Instructions to follow -> Output only the lines of the entries that follow, starting at the one with "With LDA (VWN), we" and running down to the one with "Calculations on the (112̄0) GeMgN₂", both included and unchanged.

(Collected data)
▬▬▬▬▬▬▬▬▬▬
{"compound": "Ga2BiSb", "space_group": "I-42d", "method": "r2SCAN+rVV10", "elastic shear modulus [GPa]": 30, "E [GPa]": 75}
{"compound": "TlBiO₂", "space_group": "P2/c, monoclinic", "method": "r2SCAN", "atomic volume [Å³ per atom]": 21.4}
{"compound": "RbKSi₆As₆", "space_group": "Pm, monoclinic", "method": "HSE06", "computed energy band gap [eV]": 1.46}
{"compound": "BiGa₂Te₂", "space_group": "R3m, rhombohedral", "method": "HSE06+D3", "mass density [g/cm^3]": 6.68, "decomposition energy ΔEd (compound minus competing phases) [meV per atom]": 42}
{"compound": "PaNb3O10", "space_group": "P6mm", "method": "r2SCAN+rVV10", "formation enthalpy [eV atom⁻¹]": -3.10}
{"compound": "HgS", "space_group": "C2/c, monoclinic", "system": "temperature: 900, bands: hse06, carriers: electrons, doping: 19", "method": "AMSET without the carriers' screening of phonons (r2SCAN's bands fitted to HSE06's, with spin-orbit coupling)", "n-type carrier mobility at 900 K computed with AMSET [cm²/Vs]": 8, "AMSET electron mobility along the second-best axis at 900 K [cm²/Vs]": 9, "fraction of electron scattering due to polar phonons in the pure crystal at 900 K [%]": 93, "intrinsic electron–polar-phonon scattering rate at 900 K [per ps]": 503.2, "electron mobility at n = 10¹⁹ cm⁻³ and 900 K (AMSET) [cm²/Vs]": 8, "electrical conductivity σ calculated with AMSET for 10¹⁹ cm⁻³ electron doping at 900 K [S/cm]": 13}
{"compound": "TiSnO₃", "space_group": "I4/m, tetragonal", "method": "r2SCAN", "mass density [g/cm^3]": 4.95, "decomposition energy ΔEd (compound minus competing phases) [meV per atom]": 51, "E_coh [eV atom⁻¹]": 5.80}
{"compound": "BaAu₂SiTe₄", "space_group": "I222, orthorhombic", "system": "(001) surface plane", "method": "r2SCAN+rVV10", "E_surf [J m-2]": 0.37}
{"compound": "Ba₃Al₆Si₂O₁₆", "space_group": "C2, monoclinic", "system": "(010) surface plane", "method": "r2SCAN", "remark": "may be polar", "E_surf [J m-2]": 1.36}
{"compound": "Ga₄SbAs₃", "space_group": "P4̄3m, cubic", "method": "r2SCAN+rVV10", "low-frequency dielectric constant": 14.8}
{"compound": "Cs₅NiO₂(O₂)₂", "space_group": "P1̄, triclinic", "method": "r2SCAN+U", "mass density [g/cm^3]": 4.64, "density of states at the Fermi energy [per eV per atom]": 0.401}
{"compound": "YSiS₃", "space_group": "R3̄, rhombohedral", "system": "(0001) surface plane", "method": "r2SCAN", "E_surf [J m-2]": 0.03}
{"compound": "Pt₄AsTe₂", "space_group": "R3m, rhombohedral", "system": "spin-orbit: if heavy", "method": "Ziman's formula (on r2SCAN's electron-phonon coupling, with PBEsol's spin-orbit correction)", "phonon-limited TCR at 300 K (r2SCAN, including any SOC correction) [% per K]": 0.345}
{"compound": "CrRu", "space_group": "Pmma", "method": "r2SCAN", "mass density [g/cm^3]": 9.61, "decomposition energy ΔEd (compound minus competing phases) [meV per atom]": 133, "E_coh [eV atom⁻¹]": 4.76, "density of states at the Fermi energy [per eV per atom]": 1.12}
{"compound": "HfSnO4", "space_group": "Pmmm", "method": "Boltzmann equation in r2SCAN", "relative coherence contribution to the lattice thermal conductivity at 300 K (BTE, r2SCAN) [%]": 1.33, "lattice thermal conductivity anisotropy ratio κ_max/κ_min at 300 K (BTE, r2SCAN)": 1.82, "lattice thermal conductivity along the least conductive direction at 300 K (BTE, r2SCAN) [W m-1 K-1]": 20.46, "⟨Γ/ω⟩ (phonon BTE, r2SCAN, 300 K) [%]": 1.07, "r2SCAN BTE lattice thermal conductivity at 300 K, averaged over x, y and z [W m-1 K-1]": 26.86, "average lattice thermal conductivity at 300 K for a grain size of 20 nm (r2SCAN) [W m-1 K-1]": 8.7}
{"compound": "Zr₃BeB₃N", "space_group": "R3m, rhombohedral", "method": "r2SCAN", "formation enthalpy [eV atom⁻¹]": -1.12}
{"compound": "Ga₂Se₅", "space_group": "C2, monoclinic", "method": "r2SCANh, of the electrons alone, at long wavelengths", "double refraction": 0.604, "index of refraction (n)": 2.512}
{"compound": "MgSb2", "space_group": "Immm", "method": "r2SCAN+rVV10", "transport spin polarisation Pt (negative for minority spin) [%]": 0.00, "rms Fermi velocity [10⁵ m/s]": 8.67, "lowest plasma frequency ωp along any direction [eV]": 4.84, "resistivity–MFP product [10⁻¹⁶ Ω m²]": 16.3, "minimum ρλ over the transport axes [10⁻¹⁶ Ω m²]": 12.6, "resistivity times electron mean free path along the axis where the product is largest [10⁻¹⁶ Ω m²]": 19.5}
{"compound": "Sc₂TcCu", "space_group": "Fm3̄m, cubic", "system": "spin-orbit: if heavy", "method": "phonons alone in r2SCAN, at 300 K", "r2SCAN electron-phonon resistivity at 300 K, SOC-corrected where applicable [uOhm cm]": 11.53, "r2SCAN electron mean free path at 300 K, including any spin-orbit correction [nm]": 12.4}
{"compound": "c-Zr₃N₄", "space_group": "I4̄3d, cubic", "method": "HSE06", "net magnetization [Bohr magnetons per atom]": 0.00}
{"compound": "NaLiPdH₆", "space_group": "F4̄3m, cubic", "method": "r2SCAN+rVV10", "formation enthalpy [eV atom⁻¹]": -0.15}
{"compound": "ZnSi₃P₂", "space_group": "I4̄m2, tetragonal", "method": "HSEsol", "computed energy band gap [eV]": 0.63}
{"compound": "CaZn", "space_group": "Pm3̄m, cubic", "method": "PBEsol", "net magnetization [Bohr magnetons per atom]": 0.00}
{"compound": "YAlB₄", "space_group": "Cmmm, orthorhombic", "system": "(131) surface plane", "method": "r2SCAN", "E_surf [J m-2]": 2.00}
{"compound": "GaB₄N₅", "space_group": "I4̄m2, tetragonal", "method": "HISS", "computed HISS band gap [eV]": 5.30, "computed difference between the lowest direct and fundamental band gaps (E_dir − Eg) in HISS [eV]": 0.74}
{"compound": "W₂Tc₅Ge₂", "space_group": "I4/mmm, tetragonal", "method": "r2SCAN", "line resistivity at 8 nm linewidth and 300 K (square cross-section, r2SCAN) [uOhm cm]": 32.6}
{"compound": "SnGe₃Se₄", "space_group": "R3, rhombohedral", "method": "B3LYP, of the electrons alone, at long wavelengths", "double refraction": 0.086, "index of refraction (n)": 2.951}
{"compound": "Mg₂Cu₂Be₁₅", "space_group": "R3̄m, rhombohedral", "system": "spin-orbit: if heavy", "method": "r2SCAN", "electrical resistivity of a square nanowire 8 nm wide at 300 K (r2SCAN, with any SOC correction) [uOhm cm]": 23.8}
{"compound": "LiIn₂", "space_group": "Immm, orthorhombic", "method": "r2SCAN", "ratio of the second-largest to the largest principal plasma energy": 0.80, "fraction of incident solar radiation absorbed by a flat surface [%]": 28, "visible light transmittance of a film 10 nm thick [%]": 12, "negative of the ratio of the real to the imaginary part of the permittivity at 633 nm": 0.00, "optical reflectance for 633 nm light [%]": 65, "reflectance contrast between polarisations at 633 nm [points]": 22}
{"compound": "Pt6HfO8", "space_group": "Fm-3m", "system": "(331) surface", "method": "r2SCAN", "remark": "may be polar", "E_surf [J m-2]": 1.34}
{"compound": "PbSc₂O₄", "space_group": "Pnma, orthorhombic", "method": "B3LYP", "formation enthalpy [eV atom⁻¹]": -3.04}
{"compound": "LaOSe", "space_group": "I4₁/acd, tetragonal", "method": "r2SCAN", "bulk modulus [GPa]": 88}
▬▬▬▬▬▬▬▬▬▬
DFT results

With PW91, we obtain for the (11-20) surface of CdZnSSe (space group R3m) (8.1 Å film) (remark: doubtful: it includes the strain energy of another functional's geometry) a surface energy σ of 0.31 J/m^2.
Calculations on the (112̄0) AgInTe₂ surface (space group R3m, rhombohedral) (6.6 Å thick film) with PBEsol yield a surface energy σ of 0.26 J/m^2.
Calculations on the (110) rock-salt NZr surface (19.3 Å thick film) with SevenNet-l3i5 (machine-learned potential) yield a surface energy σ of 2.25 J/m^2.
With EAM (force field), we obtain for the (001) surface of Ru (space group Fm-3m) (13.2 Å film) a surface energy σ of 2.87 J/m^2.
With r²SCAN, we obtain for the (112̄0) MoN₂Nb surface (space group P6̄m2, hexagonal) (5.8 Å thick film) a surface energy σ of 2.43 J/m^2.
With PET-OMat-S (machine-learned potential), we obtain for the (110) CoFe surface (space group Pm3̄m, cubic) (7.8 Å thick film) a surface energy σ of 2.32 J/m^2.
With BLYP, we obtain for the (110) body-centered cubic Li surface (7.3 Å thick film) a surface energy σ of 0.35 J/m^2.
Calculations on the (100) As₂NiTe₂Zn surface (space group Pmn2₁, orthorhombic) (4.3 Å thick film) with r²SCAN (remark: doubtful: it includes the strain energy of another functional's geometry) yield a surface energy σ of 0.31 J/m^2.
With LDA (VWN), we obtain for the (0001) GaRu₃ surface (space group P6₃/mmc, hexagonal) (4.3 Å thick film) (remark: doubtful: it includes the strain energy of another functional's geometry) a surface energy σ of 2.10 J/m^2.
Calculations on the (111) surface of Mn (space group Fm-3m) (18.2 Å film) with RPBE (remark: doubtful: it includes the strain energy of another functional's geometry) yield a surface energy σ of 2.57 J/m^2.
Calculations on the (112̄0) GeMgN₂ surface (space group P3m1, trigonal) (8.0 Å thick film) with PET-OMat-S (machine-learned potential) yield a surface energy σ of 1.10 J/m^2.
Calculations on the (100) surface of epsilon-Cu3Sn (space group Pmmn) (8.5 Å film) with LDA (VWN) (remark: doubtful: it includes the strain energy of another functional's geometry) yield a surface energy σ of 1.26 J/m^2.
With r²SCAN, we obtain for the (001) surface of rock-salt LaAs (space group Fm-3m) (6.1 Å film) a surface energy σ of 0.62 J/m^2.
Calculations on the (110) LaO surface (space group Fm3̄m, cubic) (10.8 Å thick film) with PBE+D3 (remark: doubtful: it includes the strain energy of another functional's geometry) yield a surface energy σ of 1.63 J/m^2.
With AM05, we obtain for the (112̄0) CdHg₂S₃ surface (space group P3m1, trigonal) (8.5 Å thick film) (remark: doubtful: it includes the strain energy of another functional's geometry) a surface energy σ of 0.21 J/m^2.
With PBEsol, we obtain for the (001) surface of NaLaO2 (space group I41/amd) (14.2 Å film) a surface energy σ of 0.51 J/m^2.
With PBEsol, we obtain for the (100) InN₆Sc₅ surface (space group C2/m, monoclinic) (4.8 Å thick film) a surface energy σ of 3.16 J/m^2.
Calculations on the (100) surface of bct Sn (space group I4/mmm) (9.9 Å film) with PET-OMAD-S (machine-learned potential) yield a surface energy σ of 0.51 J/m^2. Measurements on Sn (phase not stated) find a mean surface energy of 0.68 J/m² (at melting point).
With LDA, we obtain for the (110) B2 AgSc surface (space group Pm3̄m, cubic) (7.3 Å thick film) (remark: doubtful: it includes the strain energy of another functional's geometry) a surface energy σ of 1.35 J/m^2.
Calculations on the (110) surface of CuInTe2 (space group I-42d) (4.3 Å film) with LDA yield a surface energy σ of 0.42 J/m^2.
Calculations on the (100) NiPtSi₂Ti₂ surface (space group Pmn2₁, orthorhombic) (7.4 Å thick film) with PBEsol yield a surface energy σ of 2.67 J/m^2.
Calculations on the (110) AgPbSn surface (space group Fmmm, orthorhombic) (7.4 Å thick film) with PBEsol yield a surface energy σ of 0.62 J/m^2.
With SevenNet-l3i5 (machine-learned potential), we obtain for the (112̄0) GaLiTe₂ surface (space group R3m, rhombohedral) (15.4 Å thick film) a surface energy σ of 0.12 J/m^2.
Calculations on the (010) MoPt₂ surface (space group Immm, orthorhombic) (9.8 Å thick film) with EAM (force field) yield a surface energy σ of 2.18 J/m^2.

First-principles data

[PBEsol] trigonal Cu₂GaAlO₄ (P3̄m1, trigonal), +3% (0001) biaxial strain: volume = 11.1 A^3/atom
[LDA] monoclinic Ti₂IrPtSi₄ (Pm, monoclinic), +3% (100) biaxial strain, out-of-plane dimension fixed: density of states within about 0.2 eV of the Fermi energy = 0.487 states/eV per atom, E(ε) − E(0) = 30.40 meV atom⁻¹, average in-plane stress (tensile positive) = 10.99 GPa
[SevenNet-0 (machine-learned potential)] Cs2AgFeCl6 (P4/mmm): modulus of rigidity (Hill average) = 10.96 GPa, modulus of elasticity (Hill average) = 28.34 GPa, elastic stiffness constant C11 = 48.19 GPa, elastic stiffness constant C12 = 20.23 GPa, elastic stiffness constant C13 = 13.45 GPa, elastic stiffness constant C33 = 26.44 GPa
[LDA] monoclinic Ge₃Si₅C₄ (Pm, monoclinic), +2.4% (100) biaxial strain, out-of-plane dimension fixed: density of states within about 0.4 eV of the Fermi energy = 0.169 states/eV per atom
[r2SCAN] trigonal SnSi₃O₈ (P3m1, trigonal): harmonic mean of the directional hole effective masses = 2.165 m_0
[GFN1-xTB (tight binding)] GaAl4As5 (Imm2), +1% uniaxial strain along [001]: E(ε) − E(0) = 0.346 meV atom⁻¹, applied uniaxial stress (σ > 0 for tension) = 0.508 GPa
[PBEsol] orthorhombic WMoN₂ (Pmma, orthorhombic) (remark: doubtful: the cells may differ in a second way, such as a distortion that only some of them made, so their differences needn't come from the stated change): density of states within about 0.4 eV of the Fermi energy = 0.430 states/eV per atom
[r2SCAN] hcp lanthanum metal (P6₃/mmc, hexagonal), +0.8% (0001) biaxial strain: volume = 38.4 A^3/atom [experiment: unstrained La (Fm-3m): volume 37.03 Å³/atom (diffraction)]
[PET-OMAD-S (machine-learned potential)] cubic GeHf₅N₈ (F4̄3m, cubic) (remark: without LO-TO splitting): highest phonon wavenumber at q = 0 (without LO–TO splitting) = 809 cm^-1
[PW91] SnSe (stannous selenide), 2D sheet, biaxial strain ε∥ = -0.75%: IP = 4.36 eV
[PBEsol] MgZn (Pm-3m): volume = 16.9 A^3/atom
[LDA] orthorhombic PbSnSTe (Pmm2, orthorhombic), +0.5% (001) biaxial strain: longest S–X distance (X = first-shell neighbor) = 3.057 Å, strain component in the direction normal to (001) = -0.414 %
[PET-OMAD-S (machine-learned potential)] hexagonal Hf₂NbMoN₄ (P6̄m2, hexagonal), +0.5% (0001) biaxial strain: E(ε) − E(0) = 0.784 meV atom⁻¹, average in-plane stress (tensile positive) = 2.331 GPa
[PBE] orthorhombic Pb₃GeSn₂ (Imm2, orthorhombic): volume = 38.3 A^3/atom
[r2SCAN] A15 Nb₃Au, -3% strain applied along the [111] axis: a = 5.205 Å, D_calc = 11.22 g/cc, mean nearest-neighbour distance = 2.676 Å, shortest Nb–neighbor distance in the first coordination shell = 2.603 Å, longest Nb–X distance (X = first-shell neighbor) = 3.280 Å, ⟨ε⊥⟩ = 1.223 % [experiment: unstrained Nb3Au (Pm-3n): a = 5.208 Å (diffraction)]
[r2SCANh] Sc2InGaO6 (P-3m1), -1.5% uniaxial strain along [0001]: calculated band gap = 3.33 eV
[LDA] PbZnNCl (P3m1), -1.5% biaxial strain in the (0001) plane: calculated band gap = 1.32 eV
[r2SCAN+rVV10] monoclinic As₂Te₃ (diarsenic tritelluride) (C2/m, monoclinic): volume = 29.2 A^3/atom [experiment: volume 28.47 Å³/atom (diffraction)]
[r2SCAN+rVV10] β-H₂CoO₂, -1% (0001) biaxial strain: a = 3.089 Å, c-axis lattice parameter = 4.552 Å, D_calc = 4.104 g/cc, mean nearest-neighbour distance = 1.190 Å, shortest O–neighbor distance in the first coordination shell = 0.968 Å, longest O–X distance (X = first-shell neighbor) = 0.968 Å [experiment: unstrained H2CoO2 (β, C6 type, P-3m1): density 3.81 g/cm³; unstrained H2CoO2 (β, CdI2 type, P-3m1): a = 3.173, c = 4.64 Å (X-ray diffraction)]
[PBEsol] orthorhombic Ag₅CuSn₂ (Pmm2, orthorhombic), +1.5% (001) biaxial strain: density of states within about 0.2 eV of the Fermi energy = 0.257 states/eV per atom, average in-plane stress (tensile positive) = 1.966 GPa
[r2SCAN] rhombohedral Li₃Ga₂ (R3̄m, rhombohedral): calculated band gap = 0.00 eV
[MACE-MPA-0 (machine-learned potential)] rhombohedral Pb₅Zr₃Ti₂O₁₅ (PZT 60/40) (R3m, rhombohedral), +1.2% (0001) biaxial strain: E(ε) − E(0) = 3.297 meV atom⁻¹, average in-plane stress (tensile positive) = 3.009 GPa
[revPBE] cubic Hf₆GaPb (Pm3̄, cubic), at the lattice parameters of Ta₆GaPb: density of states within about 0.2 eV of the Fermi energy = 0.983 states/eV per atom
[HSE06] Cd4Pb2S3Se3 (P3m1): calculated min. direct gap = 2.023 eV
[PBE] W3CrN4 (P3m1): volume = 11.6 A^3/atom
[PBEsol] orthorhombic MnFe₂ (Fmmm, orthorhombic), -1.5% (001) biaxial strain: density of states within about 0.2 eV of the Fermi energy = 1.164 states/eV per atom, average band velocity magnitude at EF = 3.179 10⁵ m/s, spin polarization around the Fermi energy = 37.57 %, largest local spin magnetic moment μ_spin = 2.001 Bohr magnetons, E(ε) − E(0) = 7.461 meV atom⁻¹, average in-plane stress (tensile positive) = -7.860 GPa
▬▬▬▬▬▬▬▬▬▬
Task response ->
With LDA (VWN), we obtain for the (0001) GaRu₃ surface (space group P6₃/mmc, hexagonal) (4.3 Å thick film) (remark: doubtful: it includes the strain energy of another functional's geometry) a surface energy σ of 2.10 J/m^2.
Calculations on the (111) surface of Mn (space group Fm-3m) (18.2 Å film) with RPBE (remark: doubtful: it includes the strain energy of another functional's geometry) yield a surface energy σ of 2.57 J/m^2.
Calculations on the (112̄0) GeMgN₂ surface (space group P3m1, trigonal) (8.0 Å thick film) with PET-OMat-S (machine-learned potential) yield a surface energy σ of 1.10 J/m^2.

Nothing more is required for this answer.